▶ _Work order_
Restate exactly the lines from the top of the listing below to the line containing "thickness = 4.5"; the remaining lines are not wanted.
### Data for this task
Calculated properties

Crystal	Space group	System	Functional	Remark	Result	experiment
ScAlO3	P3m1	-	LDA	-	theoretical electronic band gap 3.49 eV	-
CuPt-ordered In0.5Ga0.5Sb	R3m	(11-20) facet, slab thickness = 4.5 Å	HSE	-	E_vac − E_VBM 5.24 eV	-
SnHfS2Se2	Pm	-	SevenNet-0+D3(BJ) (machine-learned potential)	-	bulk modulus K 37 GPa	-
HfSSe	-	sheet	revTPSS	doubtful	conduction band minimum below the vacuum level 5.05 eV	-
VHfS4	P2/m	two-dimensional structure, 2-layer-thick film	PBE+D3(BJ)	-	density of electronic states g(E) within roughly 0.2 eV on either side of the Fermi level 0.457 states/eV per atom; spin polarization ratio near the Fermi energy 91.47 %; largest atomic spin magnetic moment 1.022 μ_B	-
NiSi2	Fm-3m	(111) surface, 12.4 Å film	GGA-PBEsol	-	⟨dNN⟩ 2.316 Å; vertical distance between the film's topmost and bottommost nuclei 10.70 Å; minimum interatomic distance 2.297 Å	-
GaCsS2-mC16	-	(001) facet, slab thickness = 5.5 Å	HSE06@PBE	-	E_vac − E_VBM 5.58 eV	-
Ru2Mg3	P4132	(001) facet, slab thickness = 6.9 Å	GGA-PBEsol	-	density of electronic states g(E) within roughly 0.2 eV on either side of the Fermi level 0.503 states/eV per atom	-
AlNb2C MAX phase	P63/mmc	(11-20) facet, slab thickness = 7.8 Å	GGA-PBE	-	work function φ 3.56 eV	-
CSi3	P3m1	neutral Si vacancy (next to 3 C), cell size N_atoms = 36	GFN1-xTB (tight binding)	-	density of electronic states g(E) within roughly 0.4 eV on either side of the Fermi level 0.149 states/eV per atom	-
Zn3Li	P63/mmc	Ag dopant on a Zn site, 5.56% Ag doping	GGA-PBEsol	doubtful: the k-mesh, or the interpolation on it, may be too coarse	density of electronic states g(E) within roughly 0.4 eV on either side of the Fermi level 0.230 states/eV per atom	-
ordered TaAs0.5P0.5	-	(11-20) surface slab, ~10 Å thick, outermost As replaced by Bi	GGA-PBEsol	-	⟨dNN⟩ 2.528 Å; thickness d from the bottommost to the topmost atom 9.940 Å; shortest interatomic distance between a substituted site and the remainder of the film 2.935 Å	-
wurtzite AlN	P63mc	neutral N vacancy, 36-atom supercell, Al-rich conditions	GGA-PBE	-	ΔEf 3.10 eV	-
Cu2Zn3Sr	P6/mmm	-	PW91	doubtful: it includes the strain energy of another functional's geometry	excess enthalpy over a mechanical mixture of P6/mmm SrCu5 and P6/mmm SrZn5 -29.54 meV atom⁻¹	-
TcReAg2O8	I-4	-	PW91	-	mean atomic volume 14.1 Å³/atom	-
ordered GaP0.5As0.5	P3m1	-	GGA-PBEsol	-	unit-cell parameter a 3.909 Å; cell parameter along the c axis 12.89 Å; crystallographic density Dx 4.775 g/cm3; ⟨dNN⟩ 2.387 Å; minimum interatomic distance 2.362 Å	-
ScBN2	C2/m	(001) facet, slab thickness = 14.6 Å	GGA-PBE	-	work function φ 4.30 eV	-
W4S7Te	P3m1	P substituting for S (site 2 of 7), 1 in 21	PBE+D3(BJ)	-	unit-cell parameter a 3.201 Å; cell parameter along the c axis 24.34 Å; avg. dopant–NN distance (3 neighbors) 2.429 Å; per-atom volume change ΔV/V0 -0.867 %	-
rhombohedral MoS2	-	two-dimensional structure, 3-layer-thick film	LDA	-	direction-averaged hole mass mh (harmonic mean) 0.811 m_0	-
SnSeS	-	two-dimensional structure	GGA-PBE	doubtful	conduction band minimum below the vacuum level 5.18 eV	-
LaAg2	Imma	(110) surface, 10.0 Å film	GGA-PBE	-	density of electronic states g(E) within roughly 0.2 eV on either side of the Fermi level 0.876 states/eV per atom	-
Li2CoTiO4	C2/m	-	r²SCAN	-	largest atomic spin magnetic moment 2.554 μ_B	-
HgPdRbCsI6	I-4m2	-	GGA-PBE	-	mean atomic volume 44.2 Å³/atom	-
cotunnite (PbCl2)	Pnma	(010) surface, 9.0 Å film	GGA-PBE	-	E_vac − E_VBM 6.99 eV	-
InHf2C MAX phase	-	neutral C self-interstitial, 32-site supercell, all Δμ = 0 relative to the elemental phases	MACE-MPA-0 (machine-learned potential)	-	ΔEf 1.75 eV	-
AlGa2PAs2	Imm2	(010) facet, slab thickness = 4.0 Å	GGA-PBEsol	-	conduction band minimum below the vacuum level 3.61 eV	-
zinc blende GeC	-	-	GGA-PBE	-	εs 11.2	-
ordered GaSe0.5S0.5	-	two-dimensional structure	HSE	doubtful	conduction band minimum below the vacuum level 3.69 eV	-
ordered SnS1.5Se0.5	P3m1	neutral H interstitial defect, 24-site supercell, all Δμ = 0 relative to the elemental phases	LDA	-	ΔEf 0.26 eV	-
AuBe5-type Ni5Zr	F-43m	Ag dopant on a Ni site (16-fold site), 5% Ag doping	GGA-PBEsol	-	largest atomic spin magnetic moment 0.089 μ_B	-
CuCsO	Cmcm	-	PET-OMat-S (machine-learned potential)	-	mean atomic volume 26.8 Å³/atom	volume = 25.60 Å³/atom (diffraction)
face-centered cubic Cu	-	(110) facet, slab thickness = 3.9 Å	PET-OMat-S (machine-learned potential)	-	specific surface energy 1.73 J m-2	Cu (Fm-3m): mean surface energy = 1.65 J/m² (solid-vapour)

DFT results

1. NiY [Pm-3m]: PBEsol density 6.625 g/cm³, mean distance to the nearest neighbour 2.886 Å, lattice constant a 3.332 Å, shortest distance from Ni to another atom 2.886 Å
2. Al5Au2 [I4/mmm], P = 8 GPa: PBE lattice constant a 2.890 Å, lattice constant c 26.17 Å, density 8.038 g/cm³, mean distance to the nearest neighbour 2.762 Å, mean distance from the Al site to its 12 nearest neighbours 2.814 Å
3. rock-salt LuS [Fm-3m]: PBE energy of formation -1.90 eV/atom; vs experiment: formation enthalpy -416.6 kJ/mol, or -2.159 eV/atom (powder, 298 K, Knudsen effusion mass spectrometry with Gibbs-Duhem integration)
4. SnSiO4 [F222]: PBE volume 17.8 Å³/atom
5. Ga3In3N4As2 [P3m1], under uniaxial strain of +1.5% in the [0001] direction: PBEsol lattice constant a 3.546 Å, lattice constant c 18.69 Å, density 6.197 g/cm³, mean distance to the nearest neighbour 2.162 Å, shortest distance from In to its first shell of neighbours 2.136 Å, longest distance from In to its first shell of neighbours 2.211 Å
6. ZnCd3Se4 [Pm]: PBEsol volume 26.7 Å³/atom
7. Zn4SSe2Te [P3m1], under biaxial strain of +0.8% in the (0001) plane: GLLB-SC mean electron mass 0.14 m_e
8. Zr2HfPb3O9 [Cmmm]: LDA calculated smallest direct gap 2.364 eV
9. GaBNAs [P3m1]: MACE-MPA-0 (machine-learned potential) bulk modulus 94 GPa
10. TiYSi [P4/nmm]: PBEsol+U volume 20.0 Å³/atom
11. Mn2Ba3O8 [R-3m]: SCAN calculated band gap 1.86 eV
12. 24R-SiC [R3m]: PBE volume 10.5 Å³/atom; vs experiment: volume 10.37 Å³/atom (24-layer polytype, diffraction)
13. As2S3 [P-1], under uniaxial strain of -1.5% in the [100] direction: MACE-MPA-0+D3(BJ) (machine-learned potential) (remark: doubtful: a label or description may not fit the structure that was computed) volume 24.0 Å³/atom; vs experiment: unstrained As2S3 (P-1): volume 24.42 Å³/atom (diffraction)
14. TiN [Fm-3m], on the lattice of TiC: PBE elastic constant C44 152.2 GPa, Poisson's ratio (Hill average) 0.205, longitudinal speed of sound in a polycrystal 9.150 km/s, transverse speed of sound in a polycrystal 5.571 km/s, elastic Debye temperature 845.5 K; vs experiment: unstrained TiN (Fm-3m): Poisson's ratio 0.222 (ceramic, hot isostatically pressed at 180 MPa, about 99.3% dense, vibrating discs), longitudinal speed of sound 9.4 km/s (Brillouin scattering), transverse speed of sound 5.72 km/s (Brillouin scattering); unstrained TiN (cubic, Fm-3m): C44 163 GPa; unstrained TiN (rock-salt (B1), Fm-3m): Debye temperature 636 K
15. Se [C2/m]: optB86b-vdW volume 22.7 Å³/atom; vs experiment: Se (P21/c): volume 30.28 Å³/atom (diffraction)
16. ReMoC2S2 [P2/m]: LDA density 7.488 g/cm³, mean distance to the nearest neighbour 2.121 Å, lattice constant a 4.891 Å, lattice constant b 3.009 Å, lattice constant c 5.682 Å, β of the conventional cell 100.9 °
17. GeSi3 [P-4m2]: PBEsol volume 20.6 Å³/atom
18. SnZrSr2O6 [I4/m], under biaxial strain of -1% in the (110) plane: SCAN calculated smallest direct gap 4.955 eV
19. PdFe [R-3m]: PBEsol energy of formation 0.05 eV/atom
20. HgCdS2 [P3m1], under uniaxial strain of +2% in the [0001] direction: PBE lowest optical phonon at the zone centre (negative if imaginary) 33.79 cm⁻¹
21. TaHfSSe3, two-dimensional crystal, ε_biax = +0.8% in plane: PBEsol calculated band gap 0.00 eV
22. FeNbSb half-Heusler: PBEsol (remark: without LO-TO splitting) top optical phonon 274 cm-1
23. NaHg2 [Fd-3m]: r2SCAN volume 26.0 Å³/atom; vs experiment: NaHg2 (P6/mmm): volume 23.58 Å³/atom (diffraction)
24. GaCu2AlO4 [P-3m1]: mBJ (remark: doubtful) hole mass (harmonic mean over directions) 4.924 m_e
25. SnHf3O8 [Amm2]: r2SCAN (remark: doubtful: it includes the strain energy of another functional's geometry) energy of formation -3.23 eV/atom
26. Nb2VN3 [C2/m]: PBEsol energy of formation -1.19 eV/atom
27. Zn2Hg2S3Se [P3m1]: PBEsol volume 23.0 Å³/atom
28. V2MoO8, sheet, -0.5% uniaxial strain along a shortest lattice vector: MACE-MPA-0 (machine-learned potential) energy relative to the unstrained cell 0.128 meV/atom, uniaxial stress, positive in tension -0.264 N/m
29. Sr2OI2 [Ibam], under biaxial strain of +0.5% in the (100) plane: HSE06@PBE (remark: doubtful: the step to a band edge, which was taken from another method's bands, may not hold here) calculated band gap 4.33 eV
30. Pd2Si [P63/mmc], P = 6 GPa: SCAN density of states within about 0.2 eV of the Fermi level 0.422 states/eV per atom
31. Pb2CGe [Pmn21]: r2SCAN density of states within about 0.2 eV of the Fermi level 0.130 states/eV per atom
32. anatase (TiO2), under biaxial strain of -1.5% in the (100) plane: PBEsol mean electron mass 0.55 m_e; vs experiment: unstrained TiO2 (anatase, I41/amd): electron mass 1 m_e (approximate)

Simulation summary

When CH2C(N)CH2O adsorbed on Cu(111) is calculated with rev-vdW-DF2 (remark: this method missed its lab check), the reaction energy of formation from gaseous CH<sub>4</sub>, NH<sub>3</sub>, H<sub>2</sub>O and H<sub>2</sub> is 4.83 eV. We ran RPBE//rev-vdW-DF2 on the reaction OH* → H* + O* on Ru(0001) precovered with 11.8 O per nm² (1.02 nm² cell) (remark: not checked against measurements) and found that its reaction energy at infinite separation of the adsorbed species is 0.55 eV. When gaseous AlCl2(PH3) (name: dichloro(phosphine)aluminium) is calculated with r²SCAN-D4//ωB97X-D3(BJ) (remark: not checked against measurements), the IE_v is 7.49 eV, the adiabatic ionization energy (AIE) is 6.40 eV, the vertical electron affinity EA_v is 0.88 eV, the adiabatic EA with the anion optimized to a complex of weakly interacting fragments is 1.65 eV and the VDE of the anion (dissociated into weakly bound fragments) is 2.76 eV. When the reaction ZnI* + F* + HI(g) → ZnI2* + HF(g) at a top Zn atom (originally bonded to 5 F) on (110)-oriented ZnF<sub>2</sub> surface (1.65 nm² cell) is calculated with r²SCAN+rVV10 (remark: not checked against measurements; a state may be metastable), the reaction energy ΔE for taking up the ligand is -0.19 eV. When Si–O bond cleavage in Si(OSiH<sub>3</sub>)<sub>2</sub>Cl-OSiH<sub>3</sub> (a cluster model of SiO<sub>2</sub>) by OH⁻ in aqueous solution (3 further explicit waters, etchant at 1 mol/L, associative path) is calculated with ωB97M-V/C-PCM//B3LYP-D4 (remark: this method missed its lab check), the maximum Gibbs energy rise from the reactants or any minimum to a later transition state at 25 °C is 59.7 kJ mol⁻¹ and the per-bond log10 TST rate (rate in s⁻¹) for 1 M etchant at T = 25 °C is 2.3. We ran GGA-PBEsol on scandium and niobium co-doped HfO<sub>2</sub>, monoclinic P21/c polymorph, 12.5% and 12.5% of cation sites respectively (stress-free, one quasi-random Hf24Sc4Nb4O64 cell) (remark: not checked against measurements) and found that its shortest pseudocubic lattice parameter is 5.073 Å, its intermediate pseudo-cubic cell parameter is 5.154 Å and its pseudocubic long-axis length is 5.249 Å. When a Zn atom (bonded to 3 O; to 4 O without the defect; 2.51 Å from the defect) at an O vacancy holding two H (charge +2; as one H on metal and a hydroxyl; the missing O was bonded to 1 In and 3 Zn; nearest metals Zn at 1.9 Å, Zn at 1.9 Å, In at 2.4 Å, Zn at 2.5 Å and Zn at 3.0 Å) in amorphous In-Zn mixed oxide with a molar In-to-Zn ratio of 1:3 is calculated with r²SCAN (remark: such values missed their lab check; a learned potential made the glass), the C_Q (e²qQ/h) of ⁶⁷Zn is 48.4 MHz and the EFG asymmetry parameter η is 0.41. We ran r²SCAN+rVV10 on the reaction Hf-O + HCl → Hf-Cl + H-O of one molecule with one Hf-O bond in a-HfSiO<sub>4</sub> (at one 1.99 Å bond picked for a low transition state, with the attacked Hf bonded to 5 O, and the leaving O to 1 Si and 1 Hf at an angle of 109° to the bond) (remark: a learned potential made the glass) and found that its calculated HOMO–LUMO gap at Γ of the initial molecule-free cell is 4.79 eV and its calculated Γ-point electronic gap of the cell in the initial state (molecule in place, not yet reacted) is 4.82 eV. When an F atom (in F3Si; bonded to Si; one of 3 alike) of reacted SiF4 (split into F3Si (on O) and F (on Mo)) on p(2×1)-O/Mo(110) (0.5 ML, threefold hollow) (coverage 0.89 per nm²) is calculated with RPBE ΔSCF on r²SCAN+rVV10 geometries (remark: not checked against measurements; other products may be lower), the ΔE<sub>B</sub>(F 1s) relative to Si-bonded F in SiF<sub>4</sub> gas with the surface's pre-adsorption work function added is -2.27 eV. We ran a collision-limit estimate on ωB97M(2)//PBE0-D3(BJ) on the gas-phase reaction Sb(iPr)Cl2 → SbCl2 + iPr (remark: not checked against measurements) and found that its upper limit of log10 k∞ (k∞ in s⁻¹) at 200 °C is -6.2, its upper limit of log10 k∞ (k∞ in s⁻¹) at 300 °C is -1.7 and its upper limit of log10 k∞ (k∞ in s⁻¹) at 400 °C is 1.4. We ran a collision-limit estimate on r²SCAN-D4//PBE0-D3(BJ) with Lindemann falloff on the gas-phase reaction SiI2(CH3)2 → SiI(CH3)2 + I (remark: not checked against measurements) and found that its log10(k<sub>max</sub> / s⁻¹) at 300 °C in 100 Pa N<sub>2</sub>, with k<sub>max</sub> an upper bound on the rate constant is -10.4. When the gas-phase reaction Ti(NMe2)3(OMe) → Ti(NMe2)2(OMe) + NMe2 is calculated with ωB97M(2)//PBE0-D3(BJ) (remark: not checked against measurements), the bond dissociation enthalpy (BDE) at 298 K is 331.0 kJ mol⁻¹. When the reaction of aqueous CdF<sub>2</sub>(H<sub>2</sub>O)<sub>4</sub> with F⁻ to form CdF<sub>3</sub>(H<sub>2</sub>O)<sub>2</sub>⁻ and 2 H<sub>2</sub>O is calculated with ωB97M-V/SMD//B3LYP-D4 with no outer waters (remark: this method missed its lab check; the method's mean absolute error on like measurements is 8.1 log units), the log₁₀ K<sub>bind</sub> (25 °C) is 9.8 and the standard free energy of reaction (ΔG°_r, 25 °C) is -55.9 kJ mol⁻¹. We ran scalar-relativistic r²SCAN on an isolated neutral N–Ti atom pair (lowest electronic state found) and found that its energy of the next electron configuration found above the lowest at 0.1 Å separation is 0.23 eV, its energy of the next electron configuration found above the lowest at 0.125 Å separation is 0.55 eV, its energy of the next electron configuration found above the lowest at 0.15 Å separation is 0.96 eV, its energy of the next electron configuration found above the lowest at 0.4 Å separation is 0.99 eV, its energy of the next electron configuration found above the lowest at 0.45 Å separation is 0.05 eV and its energy of the next electron configuration found above the lowest at 0.5 Å separation is 0.76 eV. When the elementary step cyclo[CH<sub>2</sub>CH<sub>2</sub>CH<sub>2</sub>CHCH]* → cyclo[CH<sub>2</sub>CH<sub>2</sub>CHCHCH]* + H* on the Al/Rh-terminated RhAl(110) surface is calculated with rev-vdW-DF2, the length of the breaking C-H bond in the transition state is 1.60 Å, the ν<sub>imag</sub> of the transition state (magnitude, slab frozen) is 865 cm^-1, the net QTAIM charge on the adsorbate in the transition state is -0.26 e and the ΔE<sub>ZPE</sub>‡ for the forward reaction is -0.14 eV. When one Ti atom on substrate-free graphene with a V<sub>6</sub> hole (one C6 ring removed) and one F attached to each of its 6 rim atoms (where it lands) is calculated with r²SCAN+rVV10, the net Bader charge of Ti is 1.19 e, the Hirshfeld spin moment of Ti is 1.74 μ_B, the total magnetic moment is 2 μ_B, the shortest titanium–carbon distance is 1.98 Å and the shortest titanium–fluorine distance is 2.15 Å.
######
▶ _Task output_
Calculated properties

Crystal	Space group	System	Functional	Remark	Result	experiment
ScAlO3	P3m1	-	LDA	-	theoretical electronic band gap 3.49 eV	-
CuPt-ordered In0.5Ga0.5Sb	R3m	(11-20) facet, slab thickness = 4.5 Å	HSE	-	E_vac − E_VBM 5.24 eV	-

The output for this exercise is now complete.